UP PhD graduate’s research finds innovative way to extend the shelf life of sorghum flour

Posted on July 05, 2021

Research into enhancing the shelf life of sorghum flour, which is made from the drought-resistant and indigenous crop, is one way to potentially address food security on the continent on a large scale, says recent University of Pretoria (UP) PhD graduate Dr Jimi O Adebowale.

Dr Adebowale, who graduated with a PhD in Food Science from UP’s Faculty of Natural and Agricultural Sciences during the virtual graduation ceremonies in April and is currently a lecturer at the Federal Polytechnic Ilaro, Nigeria, came up with a novel way to enhance the shelf life of sorghum flour through dry heat treatments.

The findings of the research were published in an international peer-reviewed paper.

“Through my research, I provided a clearer understanding of the mechanisms to enhance the shelf life of sorghum flour through dry heat treatments such as microwaving or roasting of the kernels,” explained Dr Adebowale who won the Lloyd W Rooney student oral paper research award at the 2018 Sorghum in the 21st-century world conference, sponsored by the Journal of Cereal Science.

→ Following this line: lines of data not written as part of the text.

Computed values

K2PbSe2O8 (R-3m) was studied in HSE06+BSE, where its binding energy of the first direct exciton equals 1.553 eV, its lowest optically allowed excitonic transition energy equals 4.111 eV and its refractive index at 589 nm including excitonic effects equals 1.935.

At the WC level, CaZnO2 [R3m] shows an enthalpy of formation of -2.06 eV per atom.
At the r2SCAN level, Ta3Si5 [P4/mmm] (at 10 GPa) shows a volume of 14.1 Å³ per atom.
At the HSE03 level, ordered CuIn0.5Ga0.5O2 [P-6m2] shows a calculated band gap of 1.42 eV.
According to PBEsol, MoCo2B4 [Immm] (biaxial ε∥ = -3%, (010) plane) has an electronic density of states near the Fermi level (within about 0.2 eV) of 0.253 states/eV per atom, an elastic strain energy of 32.65 meV atom⁻¹ and a mean biaxial stress (tension positive) of -22.27 GPa.
At the PBEsol level, AlCu [P-6m2] shows a volume of 13.3 Å³ per atom. Experimentally, AlCu (C2/m) has a volume of 14.03 Å³/atom (diffraction).
According to r2SCAN+rVV10, ordered PbSnSe1.5S0.5 [I4/mmm] has a volume of 27.4 Å³ per atom.
According to PBE, Ni4AgZn5 [P4/mmm] (uniaxial strain ε = +1.5% along [110]) has a length of lattice vector a of 2.765 Å, a lattice parameter c of 16.89 Å, a mass density of 8.611 g/cm³, an average nearest-neighbor distance of 2.534 Å, a shortest Ag–neighbor distance in the first coordination shell of 2.765 Å and a longest center-to-vertex distance in the Ag coordination polyhedron of 2.864 Å.
According to r2SCAN, Mo3Ru6Co [P3m1] has a calculated band gap of 0.00 eV.
According to PBE, Fe8Co5Pd3 [Cmm2] (biaxial ε∥ = +1.5%, (001) plane) has a length of lattice vector a of 5.606 Å, a unit cell dimension b of 8.536 Å, a lattice parameter c of 8.472 Å, a mass density of 8.689 g/cm³, an average nearest-neighbor distance of 2.448 Å and a shortest Fe–neighbor distance in the first coordination shell of 2.393 Å.
According to LDA, Ta2TiCN2 [Pm] has an electronic density of states near the Fermi level (within about 0.2 eV) of 0.412 states/eV per atom.
At the MACE-MPA-0 (machine-learned potential) level, ordered Sc0.5In0.5N [C2/m] shows a volume of 12.2 Å³ per atom.
At the PBE+D3(BJ) level, Pt3Se4Te2 [P-3m1] shows a calculated band gap of 0.00 eV.
At the HSE06@PBE level, MgZn5S3Se3 [P3m1] shows a calculated minimum direct band gap of 2.642 eV.
According to PBEsol, InBiS2 [P3m1] (at 6 GPa) has an electronic density of states near the Fermi level (within about 0.2 eV) of 0.240 states/eV per atom and a ⟨vF⟩ of 7.007 10⁵ m/s.
According to LDA, ZnMnSeTe [R-3m] (alternating spin-up and spin-down (0001) planes) has a volume of 19.2 Å³ per atom.
At the GW (G0W0 from PBE) level, Na3SbS4 [I-43m] (-1% uniaxial strain along [111]) shows a calculated band gap of 3.38 eV.
According to r2SCAN, Zr3TaC4 [Pm-3m] (remark: doubtful) has a modulus of rigidity (Hill average) of 196.2 GPa.
According to PET-MAD-S 1.6 (machine-learned potential), Hf3Ti4N7 [R-3m] has a wavenumber of the lowest-lying optical phonon at the Brillouin zone centre (negative if imaginary) of 74.25 cm-1.
According to MACE-MPA-0 (machine-learned potential), LiBiO3 (lithium bismuthate) [R-3c] has a volume of 12.5 Å³ per atom.
At the SevenNet-l3i5 (machine-learned potential) level, MgZn2S2Se [P3m1] (remark: without LO-TO splitting) shows a highest-frequency Γ mode without LO–TO splitting of 344 cm-1.
At the LDA level, Fe2MnPt3Ni2 [Cmmm] shows a calculated band gap of 0.00 eV.
At the PBEsol level, Cs2MnF6 [Fm-3m] shows a volume of 19.5 Å³ per atom.
At the PBEsol level, Hf2ZrSiO8 [I-4m2] (biaxial ε∥ = +0.75%, (001) plane) shows a volume of 12.1 Å³ per atom.
According to PBEsol, ordered Si0.5Sn0.5 [P63mc] has a modulus of rigidity (Hill average) of 38.47 GPa, a VRH Young's modulus of 95.72 GPa, an elastic constant C11 of 119.7 GPa, an elastic constant C12 of 38.61 GPa, an elastic constant C13 of 26.75 GPa and an elastic constant C33 of 137.2 GPa.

Simulation summary

LAK run on ordered Sn₀.₃₇₅Si₀.₆₂₅ (P4̄3m), at 2 GPa finished: hole mass (harmonic mean over directions) = 0.179 m_e
GW (G0W0 from PBE) run on hexagonal La₂O₃ finished: calculated smallest direct gap = 5.292 eV; vs expt.: La2O3 (C-form, Ia-3): optical gap 5.6 eV (film, onset of strong absorption, UV absorption edge)
DFT-PBEsol run on ordered Sn₀.₅Ge₀.₅Se, nanosheet, uniaxially strained in-plane by +0.8%, normal to a shortest lattice vector (remark: without LO-TO splitting) finished: highest zone-center phonon frequency = 224 cm-1
DFT-PBE run on ordered W₀.₁₂₅Mo₀.₈₇₅N (P2/m), under biaxial strain of +1% in the (100) plane finished: volume = 10.2 Å³/atom
PET-OMAD-S (machine-learned potential) run on V₄TaSi₃ (I4/mcm) finished: elastic constant C44 = 79.16 GPa, Poisson's ratio (Hill average) = 0.265, longitudinal speed of sound in a polycrystal = 6.745 km/s, transverse speed of sound in a polycrystal = 3.817 km/s, elastic Debye temperature = 531.4 K
DFT-HSE06 run on AlCoBi₂O₆ (R3) finished: calculated smallest direct gap = 3.233 eV
GFN1-xTB (tight binding) run on Ga₄SbP₃As₂ (Cm) finished: lowest optical phonon at the zone centre (negative if imaginary) = 29.40 cm⁻¹
PBE+D3(BJ) run on hexagonal CdSe, under biaxial strain of +2.4% in the (0001) plane finished: volume = 29.1 Å³/atom; vs expt.: unstrained CdSe (P63mc): volume 28.05 Å³/atom (diffraction)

Evidence for his findings was based on the evaluation of the sensory characteristics of porridge prepared from sorghum flours stored for varying periods. According to Dr Adebowale, “Utilisation of sorghum flour for human consumption is limited by its susceptibility to developing rancid off-flavours over time. Sorghum is a drought-resistant, indigenous-to-Africa crop that has the potential to address food security on a large scale.”

Dr Adebowale said he decided to achieve his lifelong dream of obtaining a PhD and helping to solve some of the continent’s challenges through UP “The PhD boosted my career as a food scientist and academic. I plan to use the knowledge and skills to assist my community with better and more nutritious food,” he said.